Life on a Small Town newspaper.

Hants Journal
Jan 8 2010

There’s something peculiar about people who choose to work on small town newspapers. The job is not rewarding in the conventional sense: the hours are long, critics are numerous and the pay– well let’s not talk about the pay.

So why do we do it? We can trot out all kinds of pomposities, like saving the world and shining the light of truth into dark corners but we’re fooling ourselves. In fact if we shone that light of truth into our own minds, we’d probably find something entirely different and not so flattering.
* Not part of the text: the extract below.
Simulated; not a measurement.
{"formula": "Mn3InI8", "space_group": "R-3m", "property": "magnetic ground state among collinear orders", "method": {"name": "r²SCAN+U+rVV10 (U = 1.7 eV on Mn)", "program": "dft", "known_error": "On oxides and halides with a U in our tests, it told rightly whether a magnet has a net moment or is an antiferromagnet in 158 of 184, missed measured ordered moments by 0.3 μB on average, and gave an order to 10 of 11 that really have none. Its competing phases and elements may have used any of our builds. Put on one zero, their energies agreed within 0.13 meV per atom in nine of ten, but about one magnetic run in fifty ended in another state."}, "notes": ["The moments are spins alone, and a site's is that within a sphere whose radius is about 0.4 of its atom's shortest bond.", "A label such as I1 counts that element's sites, in the structure's order.", "The values with spin–orbit coupling rest on a further run, with no atom moved and the spins started along c. All the others leave it out.", "Moments that are too large can reverse the polarisation's sign, as they do in iron."], "caution": "Some of these results are doubtful; see the notes after them.", "values": {"magnetic_order": "ferromagnetic", "kind_of_order_is_decided_in_this_method": false, "net_moment_μB_per_formula_unit": 14.63, "magnetisation_T": 0.4, "site_moments_μB": {"Mn": 4.63, "In": -0.11, "I1": 0.05}, "spin_polarisation_at_fermi_level_percent": -28, "with_spin_orbit": {"sizes_of_spin_moments_μB": {"Mn": 4.63}, "net_spin_moment_μB_per_formula_unit": 14.76}, "without_it_on_the_same_k_points": {"sizes_of_spin_moments_μB": {"Mn": 4.63}, "net_spin_moment_μB_per_formula_unit": 14.77}, "list_of_orders": [{"order": "parallel spins", "energy_meV_per_magnetic_atom": 0}, {"order": "spins opposed in 2/3 of the Mn–Mn pairs at 4.21 Å, 1/3 at 7.28 Å and 1/3 at 7.30 Å", "energy_meV_per_magnetic_atom": 1.0}, {"order": "spins opposed in none of the Mn–Mn pairs at 4.21 Å, all at 7.28 Å and none at 7.30 Å", "energy_meV_per_magnetic_atom": 2.1}, {"order": "spins opposed in 2/3 of the Mn–Mn pairs at 4.21 Å, 1/3 at 7.28 Å and 2/3 at 7.30 Å", "energy_meV_per_magnetic_atom": 3.0}]}, "structure": {"cell": {"a": 8.425, "c": 20.573}, "sites": [["Mn", "9d", 0.5, 0, 0.5], ["In", "3b", 0, 0, 0.5], ["I", "6c", 0, 0, 0.2474], ["I", "18h", 0.1589, 0.8411, 0.0841]], "relaxed_in": "r²SCAN+U+rVV10 (U = 1.7 eV on Mn)", "starting_structure": "a calculated one from the Alexandria database"}, "ground_state": {"method": "r²SCAN+U+rVV10", "program": "dft", "energy_above_hull_meV_per_atom": 34}, "notes_on_the_results": {"notes": ["By their coarse meshes of k-points, the list's energies can be several meV off.", "The polarisation is averaged over about 0.1 eV, and is negative since it favours the minority spin.", "The crystal's relaxation began in space group C2/m with 12 atoms in the primitive cell, and ended within 0.03 Å of the higher symmetry of space group R-3m.", "The magnetic order is undecided, since the lowest states are too close to rank with confidence. One of them has opposed spins and no net moment, and the values are for another.", "This is the lowest state found from ten collinear starts. The list's distances and energies, per Mn, are from rougher runs with fewer k-points, on the structure relaxed from parallel spins. With the two compared states relaxed and with the full k-points, the best other state lies 2.2 meV per Mn higher. The list leaves out further states, from +3.2 up.", "The electrons with a U may settle in several states, and this is the lowest that a search found in this cell.", "The ground state's Fermi level lies about 1.2 eV above a gap of about 0.5 eV, with 1 electron between them for every 12 atoms, and about 0.4 eV below a gap of about 1.0 eV, with 1 hole between them for every 12 atoms. It isn't a half-metal: the minority spin has a gap of 1.24 eV, but the Fermi level lies 0.16 eV below it.", "The crystal comes out as a metal with its U, which suits insulators: a U favours moments, and an order of charges or orbitals that would open a gap can be missed."]}}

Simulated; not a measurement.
{"material": "Fm-3m RbH(100) on Fm-3m GeTe(100)", "family": "junctions of semiconductors and insulators", "design": {"substrate": "GeTe Fm-3m", "film": "RbH", "fit": 1}, "method": "One abrupt interface between two stoichiometric slabs in vacuum, at 0 K, with the film strained to the substrate. Indices are on the axes of each space group's standard setting. Each crystal was relaxed beforehand in r²SCAN+rVV10 in VASP. The learned potential PET-MAD ranked its faces and endings, and with D3 chose the arrangement, and but for magnetic metals and some other magnets set the film's thinning and inner displacements and each slab's far face, which DFT holds as they are. r²SCAN+rVV10 in our DFT code (PAW, 480 eV, dipole correction) relaxed up to 6 Å on each side of the interface, and the same atoms of each slab alone, for up to three pairs of endings. The values are those of the pair with the highest work of separation less the cost of its two cuts, which is the potential's less what the bare slabs gain in DFT. Band edges are those of the unstrained bulk crystals in HSE06, plus any spin–orbit shift from r²SCAN in VASP, lined up by the atoms' potentials in each slab's middle, and followed to the interface along any field there.", "check_against_measurements": {"summary": "The valence offsets were compared with published measurements on 103 pairs, whatever face was measured, and the conduction offsets on 40, many of them derived from measured gaps. They were 0.91 and 0.93 eV off (root mean square). Half of the valence offsets were within 0.38 eV, but 19 missed by over 1 eV, and the worst by 3.9 eV. Sorted afterwards, those with a face that is said to be made neutral by a partly filled plane, or with a warning of a field, did no better than predicting no change, and those with a gap of over 6 eV were about 1.2 eV off. The work and the dipole are unchecked. About a fifth of the library was added after this comparison: most of its magnets, ordered alloys and semimetals, every crystal of over 24 atoms, and those with Pr, Nd or a noble gas.", "properties": {"valence offset": {"bar": "missed, with a mean error in a change of 0.92 eV, against a bar of 0.35 and 1.76 for predicting no change", "least_change_taken_as_resolved": "0.95 eV"}, "conduction offset": {"bar": "missed, with a mean error in a change of 0.70 eV, against a bar of 0.35 and 1.42 for predicting no change", "least_change_taken_as_resolved": "0.95 eV"}}}, "known_limit": "Our DFT code often warns that a k-mesh, which is shifted off Γ, lacks the crystal's symmetry. For 107 bulk crystals with that warning, the HSE06 gaps were within 0.1 eV of VASP's. Its effect on the slabs is untested.", "warnings": ["Spin–orbit coupling may close or invert GeTe's gap, which these edges don't allow for, so they may be out by a few tenths of an eV.", "Nothing tests how far the two crystals would react in time, or whether this interface could be grown. Other faces, endings or oxygen contents can give very different values."], "substrate": {"formula": "GeTe", "space_group": "Fm-3m", "lattice_lengths_A": [5.945, 5.945, 5.945], "face": "(100)", "cells_in_the_ending": 1, "outer_planes_before_relaxing": "GeTe, GeTe at 3.0 Å", "on_the_relaxed_bare_face": "each element's outermost atom lies at a depth of 0.0 Å for Te and 0.2 Å for Ge", "hse06_gap_eV": 0.28, "r2scan_rvv10_gap_without_spin_orbit_coupling_eV": 0.12, "spin_orbit_coupling_included": true, "bare_ionisation_energy_eV": 4.28, "bare_electron_affinity_eV": 3.99}, "film": {"formula": "RbH", "space_group": "Fm-3m", "lattice_lengths_A": [5.961, 5.961, 5.961], "face": "(100)", "cells_in_the_ending": 1, "outer_planes_before_relaxing": "RbH, RbH at 3.0 Å", "on_the_relaxed_bare_face": "each element's outermost atom lies at a depth of 0.0 Å for Rb and 0.1 Å for H", "note": "The lattice lengths are the unstrained crystal's, and the bare levels the strained film's.", "hse06_gap_eV": 3.9, "r2scan_rvv10_gap_without_spin_orbit_coupling_eV": 3.24, "spin_orbit_coupling_included": true, "bare_ionisation_energy_eV": 3.98, "bare_electron_affinity_eV": 0.07}, "fit": "1 cell of RbH(100) on 1 of GeTe(100), with [01-1] along [011], in 17.7 Å² and 30 atoms; the film is strained by −0.3% and −0.3% in the plane and +0.2% along its normal", "values": {"valence_offset_eV": -0.63, "conduction_offset_eV": 2.99, "work_of_separation_J_per_m2": 0.3, "shortest_distance_across_A": 3.7, "interface_dipole_eV": -0.93, "alignment": "straddling (type I), with the lower conduction edge in GeTe and the higher valence edge in GeTe"}, "standard_errors": {}, "definitions": {"valence_offset_eV": "The film's valence edge less the substrate's.", "conduction_offset_eV": "The film's conduction edge less the substrate's.", "work_of_separation_J_per_m2": "The energy to part the interface into two relaxed slabs, with the film still strained.", "shortest_distance_across_A": "The shortest distance between an atom of the substrate and one of the film.", "interface_dipole_eV": "How far joining raises the film's levels against the substrate's, from where a common vacuum level puts them."}, "search": ["the learned potential PET-MAD, with D3's dispersion, relaxed 32 placings, and has a work of separation of 0.42 J/m² for this one", "GeTe ends, before relaxing and in one cell of its face, in GeTe, GeTe at 3.0 Å", "RbH ends, before relaxing and in one cell of its face, in RbH, RbH at 3.0 Å"], "other_endings": [], "bonding": "shortest distance across 3.70 Å (Rb–Te, the film's atom first); contacts within 1.17 times their covalent radii and 0.7 Å of both atoms' shortest: Rb–Te 11.3 per nm² at 3.70–4.09 Å", "structure": {"cell_A": [[4.204, 0.0, 0.0], [0.0, 4.204, 0.0], [0.0, 0.0, 56.0]], "symbols": "Ge Te Ge Te Ge Te Ge Te Ge Te Ge Te Ge Te Ge Te Rb H Rb H Rb H Rb H Rb H Rb H Rb H", "substrate_atoms": 16, "positions_from_the_learned_potential_A": [[2.1, 2.27, 7.15], [0.0, 4.08, 6.98], [4.2, 0.09, 9.82], [2.1, 2.0, 9.94], [2.1, 2.1, 12.96], [0.0, 0.0, 12.96], [0.0, 0.0, 15.93], [2.1, 2.1, 15.93], [2.1, 2.1, 18.9], [0.0, 0.0, 18.9], [0.0, 0.0, 21.88], [2.1, 2.1, 21.88], [2.1, 2.04, 24.94], [4.2, 0.11, 24.93], [0.0, 4.07, 27.69], [2.1, 2.26, 27.81], [2.16, 0.39, 49.02], [0.06, 2.49, 48.94], [0.07, 2.5, 46.03], [2.16, 0.39, 46.05], [2.17, 0.39, 43.05], [0.06, 2.49, 43.05], [0.06, 2.49, 40.06], [2.17, 0.39, 40.06], [2.17, 0.39, 37.07], [0.06, 2.49, 37.07], [0.06, 2.48, 34.06], [2.15, 0.38, 34.17], [2.14, 0.36, 31.03], [0.03, 2.5, 31.26]], "relaxed_positions_A": [[2.1, 2.27, 7.15], [0.0, 4.08, 6.98], [4.2, 0.09, 9.82], [2.1, 2.0, 9.94], [2.1, 2.1, 12.96], [0.0, 0.0, 12.96], [0.0, 0.0, 15.93], [2.1, 2.1, 15.93], [2.1, 2.1, 18.9], [0.0, 0.0, 18.9], [0.0, 0.0, 21.88], [2.1, 2.1, 21.88], [2.1, 1.97, 25.01], [4.2, 0.03, 24.92], [0.01, 3.96, 27.69], [2.1, 2.13, 27.82], [2.15, 0.4, 49.0], [0.05, 2.5, 48.93], [0.06, 2.51, 46.02], [2.15, 0.4, 46.03], [2.15, 0.4, 43.03], [0.05, 2.5, 43.03], [0.05, 2.5, 40.04], [2.15, 0.4, 40.04], [2.15, 0.4, 37.06], [0.05, 2.5, 37.06], [0.05, 2.5, 34.08], [2.15, 0.4, 34.08], [2.14, 0.4, 31.09], [0.03, 2.55, 31.12]], "largest_force_eV_per_A": 0.024}, "run_times": ["structure search with the learned potential PET-MAD and D3 (30 atoms): 68 s on 16 vCPUs (AMD EPYC).", "r²SCAN+rVV10 potentials and edges of a bulk crystal in our DFT code, 2 runs (2 atoms): 3 to 5 s each on 16 vCPUs (AMD EPYC).", "HSE06 band edges of a bulk crystal in our DFT code, 2 runs (2 atoms): 5 s each on 16 vCPUs (AMD EPYC).", "r²SCAN+rVV10 relaxation of a slab in our DFT code, 3 runs (14 to 30 atoms): 9 to 87 s each on 16 vCPUs (AMD EPYC, Intel Xeon).", "r²SCAN+rVV10 single point of a slab in our DFT code, 3 runs (14 to 30 atoms): 5 to 19 s each on 16 vCPUs (AMD EPYC)."]}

Scratch most good reporters and you’re likely to find a curious ten-year-old, a kid more likely to poke a dead cat with a stick than bury it, all in the spirit of irreverent curiosity.

We had a perfect example of small-town journalism the other day. Reporter Christy Marsters took a phone call from a woman who said her chicken had just laid what was probably the biggest egg in the whole world.

Most people would have dismissed that phone call, but Christy was swooning with delight as was the entire newsroom.

We gleefully planned how to take a picture of this alleged egg. Should we include the chicken? Would it co-operate? Was it even alive? Perhaps the owner would pose with the egg or maybe we should shoot it alone so it could be shown at its exact size allowing readers to compare it with their breakfast.

Alas, our front-page story disappeared the next day when our source phoned to say she could no longer find the stupid egg. “First time somebody ate my story,” Christy moaned.

This, believe it or not, is what we love. And so, we’re betting, do you. You’d have talked about that story and laughed about it. And in the process, if you’ll forgive our high-minded justification, we’d have built a stronger community, strengthened the ties that bind, just by talking about a chicken egg.

So here’s an assignment for the readers still with us: find us a story. Let your inner ten-year-old loose and tell us what occupies his or her mind. We promise, as seasoned journalists, to leave no stone unturned in our never-ending search for the truth behind the most irreverent inquiry.